Source text:
In 1941, the FCC limited the total audience reach of a single television broadcast owner to no more than 35 percent of the nation. The FCC is expected to raise that limit, possibly to 45 percent, according to those close to the issue, or throw it out altogether. Regardless, commissioners have to do something about it – the U.S. Court of Appeals for the D.C. Circuit found that there was no legal justification for the limit and remanded the issue back to the commission.

Viacom’s television stations reach 38.8 percent of the nation, according to Broadcasting & Cable, meaning the company is currently over the limit. In reality, Viacom reaches a great deal more of America than that. When the FCC measures market reach, it discounts UHF stations by half, a method instated when the UHF band was new and barely used. If the full reach is calculated, Viacom actually reaches 44.8 percent of the American audience. News Corp.’s Fox network is also currently over the limit and has lobbied hard to have it raised.

Exercise description:
According to the source text on television ownership limits, by how much does the FCC discount UHF stations when it measures market reach?

Input data:
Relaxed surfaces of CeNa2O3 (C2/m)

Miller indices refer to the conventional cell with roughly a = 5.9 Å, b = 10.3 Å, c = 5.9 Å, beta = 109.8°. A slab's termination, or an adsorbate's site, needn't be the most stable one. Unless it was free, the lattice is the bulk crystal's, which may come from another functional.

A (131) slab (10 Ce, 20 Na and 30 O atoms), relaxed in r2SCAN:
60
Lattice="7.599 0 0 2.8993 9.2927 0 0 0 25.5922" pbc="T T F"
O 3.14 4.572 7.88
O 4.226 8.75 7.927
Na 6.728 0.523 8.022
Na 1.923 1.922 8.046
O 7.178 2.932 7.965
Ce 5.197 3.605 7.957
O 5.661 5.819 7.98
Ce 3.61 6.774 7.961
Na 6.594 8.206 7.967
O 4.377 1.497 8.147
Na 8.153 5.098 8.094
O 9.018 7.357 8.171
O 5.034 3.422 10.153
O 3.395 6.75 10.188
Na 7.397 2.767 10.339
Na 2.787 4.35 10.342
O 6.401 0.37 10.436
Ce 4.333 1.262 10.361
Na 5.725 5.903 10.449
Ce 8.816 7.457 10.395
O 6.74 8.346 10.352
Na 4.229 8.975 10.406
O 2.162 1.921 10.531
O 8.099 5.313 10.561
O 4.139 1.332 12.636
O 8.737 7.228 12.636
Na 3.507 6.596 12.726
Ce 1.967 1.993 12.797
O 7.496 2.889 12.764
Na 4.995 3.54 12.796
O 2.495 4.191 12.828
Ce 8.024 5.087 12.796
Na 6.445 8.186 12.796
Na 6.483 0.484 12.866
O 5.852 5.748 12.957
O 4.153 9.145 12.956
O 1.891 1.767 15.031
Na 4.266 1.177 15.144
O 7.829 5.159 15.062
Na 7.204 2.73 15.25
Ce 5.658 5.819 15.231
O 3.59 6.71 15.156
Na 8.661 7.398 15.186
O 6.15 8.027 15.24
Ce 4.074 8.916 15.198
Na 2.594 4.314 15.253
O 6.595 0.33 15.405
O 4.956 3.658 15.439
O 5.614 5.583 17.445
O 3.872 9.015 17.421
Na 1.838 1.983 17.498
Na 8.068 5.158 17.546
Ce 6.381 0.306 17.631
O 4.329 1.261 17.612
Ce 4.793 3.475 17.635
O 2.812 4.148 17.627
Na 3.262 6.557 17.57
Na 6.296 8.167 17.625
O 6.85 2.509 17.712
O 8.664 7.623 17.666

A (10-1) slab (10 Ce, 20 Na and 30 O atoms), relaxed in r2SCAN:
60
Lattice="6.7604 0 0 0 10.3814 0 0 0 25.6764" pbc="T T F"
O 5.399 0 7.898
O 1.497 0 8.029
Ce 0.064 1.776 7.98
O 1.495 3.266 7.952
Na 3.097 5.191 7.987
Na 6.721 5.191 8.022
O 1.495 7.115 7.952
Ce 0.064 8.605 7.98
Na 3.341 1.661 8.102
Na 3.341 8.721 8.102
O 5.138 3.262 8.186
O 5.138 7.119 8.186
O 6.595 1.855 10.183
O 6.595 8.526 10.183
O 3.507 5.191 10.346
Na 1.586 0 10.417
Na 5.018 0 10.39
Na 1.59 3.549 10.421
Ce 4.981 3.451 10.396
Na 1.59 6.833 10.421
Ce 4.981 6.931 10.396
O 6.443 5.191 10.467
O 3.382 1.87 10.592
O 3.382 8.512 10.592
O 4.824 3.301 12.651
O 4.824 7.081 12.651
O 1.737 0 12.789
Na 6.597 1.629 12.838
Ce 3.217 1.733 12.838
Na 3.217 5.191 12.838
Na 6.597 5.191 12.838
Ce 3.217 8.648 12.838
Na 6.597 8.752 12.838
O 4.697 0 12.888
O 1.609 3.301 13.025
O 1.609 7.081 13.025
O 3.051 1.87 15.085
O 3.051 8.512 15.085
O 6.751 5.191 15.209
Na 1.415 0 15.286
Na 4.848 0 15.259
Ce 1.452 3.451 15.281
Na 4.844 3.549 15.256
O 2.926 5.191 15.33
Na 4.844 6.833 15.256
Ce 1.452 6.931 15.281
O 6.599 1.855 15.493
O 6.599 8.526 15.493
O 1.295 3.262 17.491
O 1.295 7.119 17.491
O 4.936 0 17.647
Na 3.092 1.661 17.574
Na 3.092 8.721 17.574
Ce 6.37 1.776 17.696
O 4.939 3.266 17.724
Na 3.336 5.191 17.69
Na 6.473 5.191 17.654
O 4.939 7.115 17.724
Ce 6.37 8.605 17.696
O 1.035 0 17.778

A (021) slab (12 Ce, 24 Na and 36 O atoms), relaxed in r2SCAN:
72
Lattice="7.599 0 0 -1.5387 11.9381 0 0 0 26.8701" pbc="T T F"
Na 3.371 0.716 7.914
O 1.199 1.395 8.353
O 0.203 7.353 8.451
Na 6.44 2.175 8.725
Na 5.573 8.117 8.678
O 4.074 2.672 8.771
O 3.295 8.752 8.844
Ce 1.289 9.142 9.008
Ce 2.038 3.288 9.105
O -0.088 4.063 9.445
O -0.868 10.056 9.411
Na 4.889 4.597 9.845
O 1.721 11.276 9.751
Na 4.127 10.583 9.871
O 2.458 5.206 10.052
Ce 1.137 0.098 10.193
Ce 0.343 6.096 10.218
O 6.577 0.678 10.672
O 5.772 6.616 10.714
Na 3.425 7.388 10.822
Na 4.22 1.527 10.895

Solution below:
By half.